The basic principle of the buck–boost converter is fairly simple:

  • while in the On-state, the input voltage source is directly connected to the inductor (L). This results in accumulating energy in L. In this stage, the capacitor supplies energy to the output load.
  • while in the Off-state, the inductor is connected to the output load and capacitor, so energy is transferred from L to C and R.

Compared to the buck and boost converters, the characteristics of the buck–boost converter are mainly:

  • polarity of the output voltage is opposite to that of the input;
  • the output voltage can vary continuously from 0 to -\infty (for an ideal converter). The output voltage ranges for a buck and a boost converter are respectively 0 to Vi and Vi to \infty.

1. Continuous mode

If the current through the inductor L never falls to zero during a commutation cycle, the converter is said to operate in continuous mode. The current and voltage waveforms in an ideal converter can be seen in Figure 3.

From t = 0 to t=D\,T, the converter is in On-State, so the switch S is closed. The rate of change in the inductor current (IL) is therefore given by

\frac{\operatorname{d}I_{\text{L}}}{\operatorname{d}t}=\frac{V_i}{L}

At the end of the On-state, the increase of IL is therefore:

\Delta I_{\text{L}_{\text{On}}}=\int_0^{D\,T}\operatorname{d}I_{\text{L}}=\int_0^{D\, T}\frac{V_i}{L} \, \operatorname{d}t=\frac{V_i\,D\,T}{L}

D is the duty cycle. It represents the fraction of the commutation period T during which the switch is On. Therefore D ranges between 0 (S is never on) and 1 (S is always on).

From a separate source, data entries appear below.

Simulation summary

Compound  Symmetry  System  experiment  Functional  Remark  Result
orthorhombic ReNi2Zn  Pmmm  lattice fixed to that of MnNi2Zn  -  DFT (LDA)  -  density of states within about 0.2 eV of the Fermi level 0.965 states/eV per atom; mean Fermi velocity 2.807 10⁵ m/s
trigonal GaBiO4  P3_121  -3% isotropic strain within the (0001) plane  -  DFT-PBE  -  calculated smallest direct gap 0.946 eV
Cu2InGaO4  P-3m1  +1.6% biaxial strain in the (10-10) plane  -  DFT-PBE  -  energy relative to the unstrained cell 5.405 meV/atom; mean in-plane stress, positive in tension 4.168 GPa
cubic perovskite lead titanate  -  starting from the Pm-3m structure  PbTiO3 (distorted CaTiO3 type, P4mm): formation enthalpy = -286.5 kcal/mol (298 K)  DFT-PBEsol  -  formation energy -2.40 eV per atom
rhombohedral CsBiF6 (cesium hexafluorobismuthate)  R-3  under biaxial strain of +1% in the (0001) plane, other dimensions fixed  -  DFT-PBE  -  mean distance to the nearest neighbour 2.189 Å; shortest distance from F to its first shell of neighbours 2.041 Å; longest distance from F to its first shell of neighbours 2.041 Å
orthorhombic Pb2TiSnO6  Pmm2  +0.75% isotropic strain within the (100) plane  -  revPBE  doubtful  hole mass (harmonic mean over directions) 0.658 m_e
NdGeSi  Imma  -  -  PET-OMat-S (machine-learned potential)  doubtful: it relaxed to a cell whose proportions differ from the given one's by over 8%  volume 22.1 Å³ per atom
orthorhombic BaSrCdO3  Imm2  -  -  DFT-PBEsol  -  density 6.107 g/cm³; mean distance to the nearest neighbour 2.299 Å; lattice constant a 3.578 Å; lattice constant b 4.309 Å; lattice constant c 13.60 Å; mean distance from the Cd site to its 4 nearest neighbours 2.195 Å
NbSb2O6  Pbca  on the lattice of NbBi2O6  -  DFT-PBEsol  -  mean distance to the nearest neighbour 2.018 Å; mean distance from the Sb site to its 7 nearest neighbours 2.373 Å
Na2CoCrO4  P-3m1  -  -  DFT-PBEsol  -  mean electron effective mass 1.65 electron masses
wurtzite aluminum arsenide  -  -  AlAs (zinc blende, F-43m): highest zone-centre phonon = 363 cm⁻¹ (Raman)  DFT-PBEsol  without LO-TO splitting  highest zone-center phonon frequency 357 cm⁻¹
NaGaF4  I-4m2  -  -  DFT-PBE  -  hole mass (harmonic mean over directions) 2.945 m_e
PtSn4-type IrSn4  -  -0.75% isotropic strain within the (001) plane  unstrained IrSn4 (I41/acd): volume = 22.66 Å³/atom (diffraction)  DFT-r2SCAN  -  volume 23.0 Å³ per atom
FeB-type hafnium monosilicide  Pnma  +0.5% isotropic strain within the (001) plane  -  DFT-PBEsol  -  density of states within about 0.2 eV of the Fermi level 0.221 states/eV per atom; energy relative to the unstrained cell 0.771 meV/atom; mean in-plane stress, positive in tension 1.645 GPa
rhombohedral Li2CoMn3O8  R3m  -0.5% isotropic strain within the (0001) plane  -  SevenNet-0 (machine-learned potential)  -  volume 10.2 Å³ per atom
orthorhombic GaAl2N3  Immm  -  -  DFT-PBEsol  -  lattice constant a 2.905 Å; lattice constant b 4.107 Å; lattice constant c 8.719 Å; density 5.290 g/cm³; mean distance to the nearest neighbour 2.030 Å; shortest distance from N to its first shell of neighbours 2.019 Å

During the Off-state, the switch S is open, so the inductor current flows through the load. If we assume zero voltage drop in the diode, and a capacitor large enough for its voltage to remain constant, the evolution of IL is:

\frac{\operatorname{d}I_{\text{L}}}{\operatorname{d}t}=\frac{V_o}{L}

Therefore, the variation of IL during the Off-period is:

\Delta I_{\text{L}_{\text{Off}}}=\int_0^{\left(1-D\right) T}\operatorname{d}I_{\text{L}}=\int_0^{\left(1-D\right) T}\frac{V_o\, \operatorname{d}t}{L}=\frac{V_o \left(1-D\right) T}{L}

As we consider that the converter operates in steady-state conditions, the amount of energy stored in each of its components has to be the same at the beginning and at the end of a commutation cycle. As the energy in an inductor is given by:

E=\frac{1}{2}L\, I_{\text{L}}^2

it is obvious that the value of IL at the end of the Off state must be the same as the value of IL at the beginning of the On-state, i.e. the sum of the variations of IL during the on and the off states must be zero:

\Delta I_{\text{L}_{\text{On}}} + \Delta I_{\text{L}_{\text{Off}}}=0

Substituting \Delta I_{\text{L}_{\text{On}}} and \Delta I_{\text{L}_{\text{Off}}} by their expressions yields:

\Delta I_{\text{L}_{\text{On}}} + \Delta I_{\text{L}_{\text{Off}}}=\frac{V_i \, D\, T}{L}+\frac{V_o\left(1-D\right)T}{L}=0

This can be written as:

\frac{V_o}{V_i}=\left(\frac{-D}{1-D}\right)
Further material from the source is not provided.